The 4IO interface of the cameras can perform other tasks in addition to controlling LED lighting. For example, it includes several debounceable physical inputs, logical functions for processing input signals and an extremely flexible sequencer, which can be used to precisely control several lighting units. All inputs and outputs work with levels of up to 24 V and are therefore perfectly suited for direct communication with a PLC. Less well known, but used by some industrial customers, is the possibility of using the very flexibly programmable PWM module for control tasks using PWM signals. With PWM and sequencer, independent output signals can be programmed relatively freely on up to four lines, which can be used as a direct input for servomotors or the PLC, for example.

The camera families

Stefan Waizmann works in Technical Marketing at SVS-Vistek in Seefeld.

© SVS-Vistek

SVS-Vistek makes the 4IO functionality available to users in all its camera families. The EXO and the new FXO cameras, which are particularly suitable for the factory floor, are available in numerous variants with different CMOS and CCD sensors from Sony, ON Semiconductor and CMOSIS and cover resolutions from 2.3 to 31 megapixels. Despite the integrated flash controller, most of these cameras allow above-average operating temperatures of up to +70 °C (depending on the model). This is made possible by a very close thermal connection of the low-power-optimized electronics and the sensor to the milled unibody housing.

EXO cameras are available with GigE Vision, Camera Link and USB3 Vision interfaces and support current standards such as GenICam 3.0 and USB 3.1. The new FXO series even comes in a 'Single Line CoaXPress 12' version. In a version called Tracer, the use of an MFT bayonet makes it possible to control all lens functions such as zoom, focus and aperture electronically via the GenICam interface - here too, operation is integrated into the camera interface. The robust and precise industrial cameras in the EXO and FXO series from SVS-Vistek therefore meet a wide range of requirements and are suitable for use in a variety of industrial and non-industrial applications.

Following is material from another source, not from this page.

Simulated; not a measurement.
{"formula": "MnAu2F8", "space_group": "P2_1/c", "property": "relaxed structure and formation energy", "method": {"name": "r²SCAN+U (U = 1.7 eV on Mn)", "program": "our DFT code", "known_error": "On oxides and halides with a U in our tests, it missed measured formation enthalpies by 0.03 eV per atom and volumes by 1% on average. Its competing phases and elements may have used any of our builds. Put on one zero, their energies agreed within 0.13 meV per atom in nine of ten, but about one magnetic run in fifty ended in another state."}, "notes": ["A learned potential took the relaxation's first steps, and DFT finished it. No distortion of lower symmetry was looked for, except any that an order of spins or orbitals brings, so the crystal may be unstable against one.", "The values with spin–orbit coupling rest on a further run, with no atom moved and the spins started along c. All the others leave it out. In our tests on six compounds, our DFT code and VASP differed by 0.01 eV per atom on average in the coupling's effect on the formation energy.", "The hull is built from a list of measured and predicted phases of these elements, in the same method. Most of those were relaxed by a learned potential and then loosely by DFT, which in a few left the potential's cell as it was.", "The energies of the metals with a U, and of O₂, F₂ and Cl₂, each have a shift that is fitted to measured formation enthalpies.", "In our tests on fluorides of Cr and Co, the method favoured the metal's higher valence by about 0.2 eV per metal atom, which bears on the energy above the hull.", "A label such as F1 counts that element's sites, in the structure's order.", "The formation energy is relative to Mn's fitted energy, fcc Au and F₂'s fitted energy.", "Our list of phases has no other structure of this formula, so none was compared.", "Its gap is called direct or indirect in the zone of the magnetic cell, which is twice as large as the crystal's primitive cell and folds its bands.", "In our tests on five chlorides and bromides, the gap in r²SCAN with a U was up to 1.5 eV too narrow. We have tested no fluoride, whose gap may be several eV too narrow.", "r²SCAN+U can choose the wrong magnetic order, or give one to a crystal that really has none."], "values": {"formation_energy_eV_per_atom": -1.712, "energy_above_hull_meV_per_atom": 14, "band_gap_eV": 1.51, "gap_is_direct": true, "least_direct_gap_eV": 1.51, "density_g_per_cm3": 6.15, "volume_Å3_per_atom": 14.74, "magnetic_order": "antiferromagnetic", "kind_of_order_is_decided_in_this_method": true, "net_moment_μB_per_formula_unit": 0.0, "formation_energy_with_spin_orbit_eV_per_atom": -1.733, "band_gap_with_spin_orbit_eV": 1.56, "dimensions_of_bonding": 3, "is_polar": false, "nearest_neighbours_Å": {"Au–F": 1.91, "Mn–F": 2.08}, "neighbours": {"Mn": "6 F (2 at 2.08, 2 at 2.10 and 2 at 2.11 Å) [MnF₆ octahedron, angles 81 to 99°]", "Au": "4 F (1 at 1.91, 2 at 1.95 and 1 at 1.96 Å) [AuF₄ square]", "F1": "1 Au at 1.95 Å and 1 Mn at 2.11 Å (Au–F–Mn 135°)", "F2": "1 Au at 1.96 Å and 1 Mn at 2.08 Å (Au–F–Mn 126°)", "F3": "1 Au at 1.95 Å and 1 Mn at 2.10 Å (Au–F–Mn 138°)", "F4": "1 Au at 1.91 Å"}, "shortest_distances_of_other_pairs_Å": {"Mn–Au": 3.6, "Au–Au": 3.92}, "lowest_mixture_of_other_formulas": [{"formula": "Au3F8", "space_group": "P2_1/c", "share_of_atoms": 0.625, "formation_energy_eV_per_atom": -1.147, "structure_is_from": "the Materials Project"}, {"formula": "MnF3", "space_group": "C2/c", "share_of_atoms": 0.364, "formation_energy_eV_per_atom": -2.774, "structure_is_from": "the Materials Project"}, {"formula": "Au", "share_of_atoms": 0.011}], "energy_above_that_mixture_meV_per_atom": 14}, "structure": {"cell": {"a": 5.644, "b": 5.527, "c": 11.07, "beta": 110.07}, "sites": [["Mn", "2a", 0, 0, 0], ["Au", "4e", 0.3681, 0.2008, 0.3358], ["F", "4e", 0.0715, 0.1012, 0.1928], ["F", "4e", 0.1732, 0.2004, 0.4524], ["F", "4e", 0.3325, 0.6963, 0.5238], ["F", "4e", 0.4417, 0.6974, 0.2777]], "relaxed_in": "r²SCAN+U (U = 1.7 eV on Mn)", "before_relaxation": {"source": "a guess, made by putting other elements into another crystal's structure, and relaxing or resizing it with learned potentials", "space_group": "P2_1/c", "cell": {"a": 5.703, "b": 5.71, "c": 11.182, "beta": 110}, "sites": [["Mn", "2a", 0, 0, 0], ["Au", "4e", 0.3762, 0.2165, 0.327], ["F", "4e", 0.0826, 0.1241, 0.1816], ["F", "4e", 0.1716, 0.2309, 0.4389], ["F", "4e", 0.3268, 0.6784, 0.533], ["F", "4e", 0.4248, 0.708, 0.2822]]}}, "notes_on_the_results": {"notes": ["Through its 6 F, Mn shares corners with 6 Au. Through its 4 F, Au shares corners with 3 Mn.", "Occupations of the d shells' natural orbitals, out of 1 for each spin, with U = 1.7 eV on Mn: Mn, majority 1.00 × 2, 0.99, 0.96 × 2 and minority 0.07 × 2, 0.03, 0.02 × 2."]}, "run_times": {"relaxation_and_ground_state": ["The learned potential PET-OMat, first guess at the structure, which DFT may not use (22 atoms): 13 s on 4 vCPUs (AMD EPYC).", "Our DFT code, r²SCAN+U single point, 11 runs (spin-polarised): from 10 s (22 atoms, 36 k-points) to 37 s (44 atoms, 72 k-points) on 16 vCPUs (AMD EPYC), summing to 3.9 min.", "Our DFT code, r²SCAN+U single point, 4 runs (22 atoms, 24 k-points, spin-polarised, light settings): 17 to 24 s each on 4 vCPUs, summing to 76 s.", "Our DFT code, r²SCAN+U relaxation (22 atoms, 36 k-points, spin-polarised, 8 steps): 31 s on 16 vCPUs (AMD EPYC).", "Our DFT code, r²SCAN+U single point with band energies, 3 runs (44 atoms, spin-polarised): from 22 s (12 k-points, bands at 11 k-points) to 73 s (72 k-points, bands at 46 k-points) on 16 vCPUs (AMD EPYC), summing to 2.4 min.", "Our DFT code, r²SCAN+U+SOC single point with band energies (44 atoms, 12 k-points, bands at 11 k-points): 8.0 min on 16 vCPUs (AMD EPYC).", "Together these used 4.0 vCPU-hours."]}}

SVS-Vistek was a technological pioneer in the integration of lighting controls in industrial cameras. This approach has proven to be very successful for over ten years and is now being imitated.
Of course, it is still possible to connect the PowerOut outputs of a camera to an external controller to control LED lighting. However, the integrated solution is undoubtedly simpler and more economical from a technical point of view, meaning that the use of external flash controllers is likely to become the exception in the foreseeable future.